This study compared the results from nine automated essay scoring engines on eight essay scoring prompts drawn from six states that annually administer high-stakes writing assessments.
Student essays from each state were randomly divided into three sets: a training set (used for modeling the essay prompt responses and consisting of text and ratings from two human raters along with a final or resolved score), a second test set used for a blind test of the vendor-developed model (consisting of text responses only), and a validation set that was not employed in this study.
The essays encompassed writing assessment items from three grade levels (7, 8, 10) and were evenly divided between source-based prompts (i.e., essay prompts developed on the basis of provided source material) or those drawn from traditional writing genre (i.e., narrative, descriptive, persuasive). The total sample size was N = 22,029. Six of the eight essays were transcribed from their original handwritten responses using two transcription vendors. Transcription accuracy rates were computed at 98.70% for 17,502 essays. The remaining essays were typed in by students during the actual assessment and provided in ASCII form.

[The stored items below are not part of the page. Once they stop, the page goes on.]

Simulation summary

r2SCAN+rVV10 gives SnEu2S4 in No. 55 a nearest neighbours (Sn–S) of 2.54 Å and a nearest neighbours (Eu–S) of 2.87 Å.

compound; symmetry; system; method; HSE06 refractive index at 589 nm (for photon energies below the direct gap); Δn at 589 nm (HSE06 bands, for hν < direct E_g)
beta-gallia; -; wavelength: 589; HSE06 with independent particles, at 589 nm; 1.86; 0.023
magnesium hafnate (MgHfO3); R-3; wavelength: 589; HSE06 with independent particles, at 589 nm; 1.89; 0.078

First-principles data

crystal; space group; system; functional; remark; formation enthalpy [eV]
MgZn2O3; P-3m1; neutral vacant Mg site (Va_Mg), 48-atom supercell, elemental reference states; r2SCAN+rVV10; -; 8.20
TaVMn; Imma; neutral Mn vacancy, 36-atom cell, from the pure elements; r2SCAN+rVV10; doubtful: it includes the strain energy of another functional's geometry; 2.92
Tl2CdGeSe4; I-42m; neutral Ge-on-Se antisite, 32-atom cell, from the pure elements; OFR2; doubtful: it includes the strain energy of another functional's geometry; 2.69
TiAlN; I-4m2; neutral vacant Ti site (Va_Ti), 30-atom supercell, elemental reference states; DFT-PBEsol; -; 2.31
Ti3CS; Cmcm; neutral interstitial O atom (O_i), 30-atom supercell, elemental reference states; DFT-HSE06; doubtful: it includes the strain energy of another functional's geometry; -3.05
YRu2GeC; Cmcm; neutral C interstitial (C_i), 30-atom supercell, elemental reference states; PET-MAD-S 1.6 (machine-learned potential); -; 1.45
CoAl11; P-3m1; neutral B interstitial, 48-atom cell, Co-rich; PET-OMat-S (machine-learned potential); -; 0.93
HfTiSi; P31m; neutral vacant Hf site (Va_Hf), 27-atom supercell, elemental reference states; optB88-vdW; doubtful: it includes the strain energy of another functional's geometry; 4.29
Cd2SeTe; P3m1; neutral vacant Cd site (Va_Cd) (next to 1 Se and 3 Te), 36-atom supercell, elemental reference states; DFT-r2SCAN; -; 2.85
La2PdCu3Al4; P-4m2; neutral La antisite on the Cu site (La_Cu) (4-fold site), 40-atom supercell, elemental reference states; r2SCAN+SOC; -; 1.31
rock salt ZrN; Fm-3m; neutral interstitial H atom (H_i), 32-atom cell, N-rich growth conditions; SCAN; doubtful: it includes the strain energy of another functional's geometry; 1.34
Sn2Si2CGe3; Cmm2; neutral vacant C site (Va_C) (next to 4 Sn), 32-atom supercell, elemental reference states; DFT-HSE06; doubtful: it includes the strain energy of another functional's geometry; -0.88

Simulation summary

crystal & symmetry & method & result \\
\hline
Bi₄Se₄ICl₃ & Pm, no. 6 & r2SCAN meta-GGA & mean electron effective mass 0.41 m_e \\
TiNb4 & C2/m & r2SCAN+rVV10 & density of states within about 0.2 eV of the Fermi level 1.367 states/eV per atom \\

Computed values

Ta(N(CH₃)₂)5* → Ta(N(CH₃)₂)4* + N(CH₃)₂* on the Al-terminated Al₃Ta(110) surface by rev-vdW-DF2 (remark: this method missed its lab check) => activation barrier from the adsorbed reactant 0.47 eV, energy of the transition state relative to the gas-phase reactant -0.40 eV
substitutional Cl at the O site in amorphous Ga₂O₃, at an O site originally bonded to Ga at 1.81 Å, Ga at 1.87 Å, Ga at 1.92 Å, Fermi level at the conduction band minimum, against ½Cl2 and ½O2 by HSE06 (relaxed in HSE06) (remark: a learned potential made the glass; not checked against measurements; one site in one model) => formation energy (charge +1) 4.80 eV, formation energy (charge -1) 4.66 eV
WC [P6̄m2], free-standing (0001) nanofilm (thickness 1.28 nm), 9 atomic layers, both faces W-terminated, 300 K, current along [11-20] by PBEsol on rescaled r2SCAN geometries (remark: not checked against measurements) => ballistic conductance per width (Fermi level shifted by -0.2 eV) 7.95 G₀/nm, ballistic conductance per width (Fermi level shifted by -0.1 eV) 7.53 G₀/nm, ballistic conductance per width (Fermi level shifted by +0.1 eV) 6.80 G₀/nm, ballistic conductance per width (Fermi level shifted by +0.2 eV) 6.53 G₀/nm
alpha-Al2O3 [R-3c], interstitial Ir, net spin 1 μB at charge +2 and 0 μB at charge +1 by HSE06 + one-dimensional multiphonon theory (remark: other routes probably dominate; depends on where the coupling is taken; such values missed their lab check badly, and real capture can be far faster) => direct multiphonon capture cross-section at 300 K (electron capture at charge +2) 3.5e-18 cm², direct multiphonon capture cross-section at 150 K (electron capture at charge +2) 1.8e-18 cm², direct multiphonon capture cross-section at 450 K (electron capture at charge +2) 9e-18 cm², direct multiphonon capture coefficient at 300 K (electron capture at charge +2) 6.6e-11 cm³/s, activation energy of the capture cross-section near 300 K (electron capture at charge +2) 0.05 eV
With r2SCAN, we obtain for Au5InZn (#63) a principal component of the electric field gradient at the zinc site of 5.85 ×10²¹ V/m², an electric field gradient asymmetry η at the zinc nucleus of 0.49, a magnitude of the Zn quadrupole coupling constant of 17.3 MHz, a frequency of the uppermost Zn NQR line of 4.97 MHz, a principal component of the electric field gradient at the indium site of -12.6 ×10²¹ V/m² and an electric field gradient asymmetry η at the indium nucleus of 0.32. With r2SCAN, we obtain for AgAlTa (#11) a principal component of the electric field gradient at the aluminum site of 1.90 ×10²¹ V/m², an electric field gradient asymmetry η at the aluminum nucleus of 0.72, a magnitude of the Al quadrupole coupling constant of 6.73 MHz and a frequency of the uppermost Al NQR line of 1.86 MHz.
Calculations on NiSi₂ (Fm3̄m, No. 225) (-0.75% isotropic strain within the (001) plane) with PBE yield a volumetric mass density of 4.743 g cm⁻³, a mean nearest-neighbour (NN) spacing of 2.355 Å, a shortest Si nearest-neighbour distance of 2.355 Å, a longest Si–neighbour distance in the first coordination sphere of 2.355 Å and a strain component in the direction normal to (001) of 1.168 %. Experimentally, unstrained NiSi2 (cubic, Fm-3m) has a density of 4.83 g/cm³ (298 K).

With r²SCAN+D3(BJ), we obtain for wurtzite AlN (-0.8% isotropic strain within the (101̄0) plane) a mean atomic volume of 10.2 Å³/atom. When unstrained AlN (P63mc) is measured, the volume is 10.43 Å³/atom (diffraction).

With PBE+D3(BJ), we obtain for HfVSe₄ (P2/m, No. 10) a unit cell dimension a of 5.932 Å, a unit-cell parameter b of 3.532 Å, a lattice parameter c of 6.139 Å, a volumetric mass density of 7.040 g cm⁻³, a mean nearest-neighbour (NN) spacing of 2.549 Å and a conventional-cell β of 90.12 deg.

Calculations on TaNbRu2 (P4/mmm) (+1.6% biaxial strain in the (001) plane, other dimensions held) with PET-OMat-S (machine-learned potential) yield an E(ε) − E(0) of 12.61 meV/atom and an average in-plane stress (tensile positive) of 7.582 GPa.

Calculations on NbMo (R3̄m, No. 166) with PET-OMat-S (machine-learned potential) yield an energy relative to the P2/m phase of 320.9 meV/atom.

With PET-MAD-S 1.6 (machine-learned potential), we obtain for thortveitite-type Ca₂As₂O₇ (C2/m, No. 12) a mean atomic volume of 14.4 Å³/atom.

Calculations on TiTaWN₃ (Pm, No. 6) (at 1.5 gigapascals) with MACE-MPA-0 (machine-learned potential) yield a mean atomic volume of 10.1 Å³/atom.

Calculations on Cs₂SnBr₆ (Fm3̄m, No. 225) (lattice fixed to that of Cs₂SnI₆) with PBEsol yield a compression modulus of 2 GPa.

With PET-OMat-S (machine-learned potential), we obtain for Cr₂CoPd (P4/mmm, No. 123) an E_form of 0.12 eV atom⁻¹.

With PBEsol, we obtain for A15 Nb₃Sn a volumetric mass density of 9.088 g cm⁻³, a mean nearest-neighbour (NN) spacing of 2.706 Å, a unit cell dimension a of 5.256 Å and a Sn-site bond length averaged over the 12 nearest neighbours of 2.938 Å. In experiments on Nb3Sn (Pm-3n), the density is 8.95 g/cm³ (Cr3Si type) and a = 5.293 Å (A15, 298 K).

Calculations on TiCoSi (P6̄2m, No. 189) (-2% axial strain in the [11̄00] direction) with PBEsol yield a theoretical band-gap energy of 0.00 eV.

Calculations on Pb3ZrHf2O9 (P4/mmm) (at 5 GPa) with LDA yield a unit cell dimension a of 4.056 Å, a lattice parameter c of 12.17 Å, a volumetric mass density of 10.07 g cm⁻³, a mean nearest-neighbour (NN) spacing of 2.192 Å, a shortest Zr nearest-neighbour distance of 2.028 Å and a longest Zr–neighbour distance in the first coordination sphere of 2.046 Å.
Calculated properties

AlScN2, (110)-cut slab, film thickness ~8 Å, {100}-oriented with respect to the parent cubic axes, Lu in place of the outermost Sc
functional: HSEsol
calculated band gap: 1.58 eV

Sb2S3 (Pnma), sheet, 1 layer
functional: PBE0@PBE
calculated smallest direct gap: 2.556 eV
experiment: bulk Sb2S3 (Pnma): smallest direct gap = 1.72 eV (single crystal, direct, optical absorption)

WGeSi (#107), (1 1 0) slab, t_film = 11.5 Å
functional: rSCAN
density of states within about 0.2 eV of the Fermi level: 0.554 states/eV per atom

M'-YTaO4 (P2/c)
functional: GGA-PBE
remark: doubtful: it includes the strain energy of another functional's geometry
formation energy: -3.25 eV per atom
experiment: formation enthalpy = -2067 kJ/mol (M' monoclinic, powder, 298 K, oxide melt solution calorimetry with literature oxide enthalpies)

BaCl2, (10-10)-cut slab, ca. 14 Å thick, outermost chlorine exchanged for iodine
functional: PBEsol+SOC
calculated band gap: 3.27 eV

MnPSe3 (C2/m)
functional: rev-vdW-DF2
lattice constant a: 6.298 Å
lattice constant b: 10.91 Å
lattice constant c: 6.947 Å
density: 4.700 g/cm³
mean distance to the nearest neighbour: 2.323 Å
β of the conventional cell: 107.2 °

rock-salt CrN (#225)
functional: PBE+D2
remark: not the ground state
magnetic moment: 1.18 μB per atom

B2 AgMg, (1 1 0) slab, t_film = 11.6 Å
functional: GGA-PBE
remark: doubtful: it includes the strain energy of another functional's geometry
surface energy: 0.84 J/m²

Ir3CoSi4 (#6)
functional: GGA-PBEsol
volume: 13.3 Å³ per atom

GeBiInTe4 (#160), two-dimensional crystal, 1L
functional: optB88-vdW
remark: doubtful
ionization energy: 5.47 eV

α-MgCl2 (R-3m), Se substituting for Cl, under +2% of biaxial strain in the (0001) plane, 6.25% Se
functional: HSE06@PBE
calculated widest gap near the Fermi level: 3.725 eV
calculated gap between filled and empty levels: 1.324 eV
net spin moment of the cell: 1 μB
largest spin moment on one atom: 0.338 μB
experiment: undoped MgCl2 (R-3m): band gap = 9.2 eV

Sn2SSe (#166), (11-20) slab, t_film = 8.3 Å
functional: r²SCAN
electron affinity: 3.74 eV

Computed values

Crystal; Space group; Method; Electron density-of-states effective mass [m_e]; Nc at 300 K [per cm³]; CB1–CB2 separation [eV]; mh [m_e]; Density-of-states mass md* for holes [m_e]; Effective density of states in the valence band at 300 K [per cm³]
SrSiAs2; I-42d, tetragonal; r2SCAN+rVV10; 1.0; 2.7e+19; 0.51; 0.33; 0.35; 5.3e+18
Rb3PmSm2S6; C2/m, monoclinic; r2SCAN+rVV10; 1.4; 3.9e+19; 0.38; 0.90; 1.8; 6e+19
BiNbO4; P-1, triclinic; r²SCAN; 1.7; 5.7e+19; 0.03; 1.7; 3.1; 1.4e+20
TlNdSe2; R-3m, rhombohedral; r2SCAN+rVV10; 2.4; 9.4e+19; 0.55; 0.29; 0.29; 3.9e+18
formula & space group & case & method & result \\
\hline
TaNbC2 & Cm & -4.5% uniaxial strain along [100] & DFT-PBE & a-axis lattice constant 10.04 Å; length of lattice vector b 3.220 Å; c lattice constant 8.928 Å; density ρ 11.23 g cm⁻³; mean nearest-neighbour (NN) spacing 2.217 Å; minimum distance from C to its nearest neighbors 2.210 Å \\
In2AlP3 & No. 156 & - & DFT-PBE & a-axis lattice constant 4.103 Å; c lattice constant 10.07 Å; density ρ 3.954 g cm⁻³; mean nearest-neighbour (NN) spacing 2.474 Å; minimum distance from In to its nearest neighbors 2.542 Å; maximum first-shell bond length around indium 2.587 Å \\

At the SevenNet-l3i5 (machine-learned potential) level, Pb3HgTe4 (P-43m) shows a formation enthalpy of -0.20 eV/atom.

Experimentally, Ti3Ir (Pm-3n) has a volume of 15.71 Å³/atom (diffraction). At the GGA-PBEsol level, Ti3Ir (P4/mmm) shows an atomic volume of 15.1 Å^3/atom.

At the GGA-PBEsol level, Al2STe2 (Imm2) shows a θ_D^el of 221.7 K.

At the AM05 level, BaAsO3 (Fm-3m) shows a theoretical bandgap of 0.61 eV.

At the GGA-PBEsol level, ordered HgSe0.125Te0.875 (Pmm2) (+2.4% isotropic strain within the (001) plane) shows an atomic volume of 34.3 Å^3/atom.

According to DFT-LDA, Na4GaBr5 (C2/m) (on the lattice of Na4GaI5) has a theoretical bandgap of 3.32 eV.

At the PET-OMAD-S (machine-learned potential) level, Zr4VN5 (R-3m) shows a Voigt–Reuss–Hill shear modulus of 130.3 GPa, a Young's modulus (Voigt–Reuss–Hill average) of 332.9 GPa, a C11 of 402.0 GPa, a C12 of 151.5 GPa, a C13 of 190.3 GPa and a C33 of 378.5 GPa.

According to GGA-PBEsol, Ta2In2C (R-3m) has an atomic volume of 17.2 Å^3/atom.

At the HSE level, ordered GeS0.6Te0.4 (Immm) shows a theoretical bandgap of 0.16 eV.

According to r²SCAN, InSbS2 (C2/m) has a formation enthalpy of -0.50 eV/atom.

At the GGA-PBEsol level, Cu6Sn (R-3m) shows a formation enthalpy of 0.03 eV/atom.

According to GGA-PBEsol, Co2GaGe (Fm-3m) (uniaxially strained by +0.75% along [111]) has an a-axis lattice constant of 5.720 Å, a volumetric mass density of 9.234 g/cm3, an avg. NN distance r_NN of 2.471 Å, a d_min(Co–first shell) of 2.471 Å, a maximum distance from Co to its first-shell neighbors of 2.496 Å and a mean transverse normal strain of -0.268 %.

At the GGA-PBEsol level, Ti2FeIr2PdTl2 (P-4m2) shows a formation enthalpy of -0.20 eV/atom.

At the DD-r²SCANH level, Na3AuTe2 (I4132) (+3.6% uniaxial strain along [111]) shows a theoretical bandgap of 3.52 eV.

At the GGA-PBEsol level, Mg3Hg2Se2Te3 (Imm2) shows a formation enthalpy of -0.59 eV/atom.

According to PBEsol+SOC, TiGa7 (Fm-3m) (-1% isotropic strain within the (001) plane) has a density of states within about 0.2 eV of the Fermi energy of 0.523 states/eV per atom, an E_strained − E_unstrained of 1.050 meV/atom and a mean in-plane stress (negative in compression) of -0.903 GPa.

At the DFT-LDA level, C13H9BrN2O2Te (P2_1/c) (remark: doubtful) shows a m_h* (harmonic average over directions) of 5.894 m_0.

At the r²SCAN level, Zn5Sc3 (Cmmm) shows a formation enthalpy of -0.34 eV/atom.

At the GGA-PBEsol level, elpasolite cesium sodium scandium chloride (-2% isotropic strain within the (001) plane) (remark: doubtful) shows a m_h* (harmonic average over directions) of 1.536 m_0.

According to GGA-PBEsol, HfTa2C (Cmmm) (+1% uniaxial strain along [100]) has an atomic volume of 15.8 Å^3/atom.

According to GGA-PBEsol, CuNb2O6 (copper(II) niobate) (C2/m) (remark: not the ground state; doubtful: the gap is so narrow that the bands may be inverted) has a m_h* (harmonic average over directions) of 1.365 m_0.

According to r²SCAN+D3(BJ), HfTe (P4/nmm) (+2.4% isotropic strain within the (001) plane) has a theoretical bandgap of 0.00 eV.

At the MACE-MPA-0 (machine-learned potential) level, CsK2OCl (P4/mbm) shows an atomic volume of 30.7 Å^3/atom.

At the GGA-PBEsol level, Yb4Sb2O (I4/mmm) shows a strong-absorption onset (α = 10 μm⁻¹) of 1.550 eV, a R(589 nm) of 34.96 %, a n(589 nm) of 3.588, an imaginary part of the refractive index at 589 nm of 1.009, a n(193 nm) of 1.329 and an imaginary part of the refractive index at 193 nm of 1.815.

1. HfZr2SnO8 (P-42m): TM mixing energy relative to Zr$_{3}$SnO$_{8}$ and Hf$_{3}$SnO$_{8}$ in the P-43m structure 0.611 meV atom⁻¹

Simulation summary

We ran PBEsol on a neutral Ru vacancy in RuCuAg (I4mm) (27-atom cell) and found that its average outward relaxation of the first-neighbor shell around the defect is -0.024 angstrom and its maximum host-atom displacement Δr_max is 0.146 angstrom.
We ran PBE on a Pb_Al center in α-CaAlF₅ (C2/c) (1 out of 4) and found that its cell length a is 9.014 angstrom, its cell length b is 6.536 angstrom, its unit-cell edge length c is 7.699 angstrom, its doped-site bond distance d_avg, averaged over the 6 nearest neighbours is 2.238 angstrom and its lattice volume change on a per-atom basis is 7.343 %.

Seven of the eight essays were holistically scored and one employed score assignments for two traits. Scale ranges, rubrics, and scoring adjudications for the essay sets were quite variable. Results were presented on distributional properties of the data (mean and standard deviation) along with traditional measures used in automated essay scoring: exact agreement, exact+adjacent agreement, kappa, quadratic-weighted kappa, and the Pearson r. The results demonstrated that overall, automated essay scoring was capable of producing scores similar to human scores for extended-response writing items with equal performance for both source-based and traditional writing genre.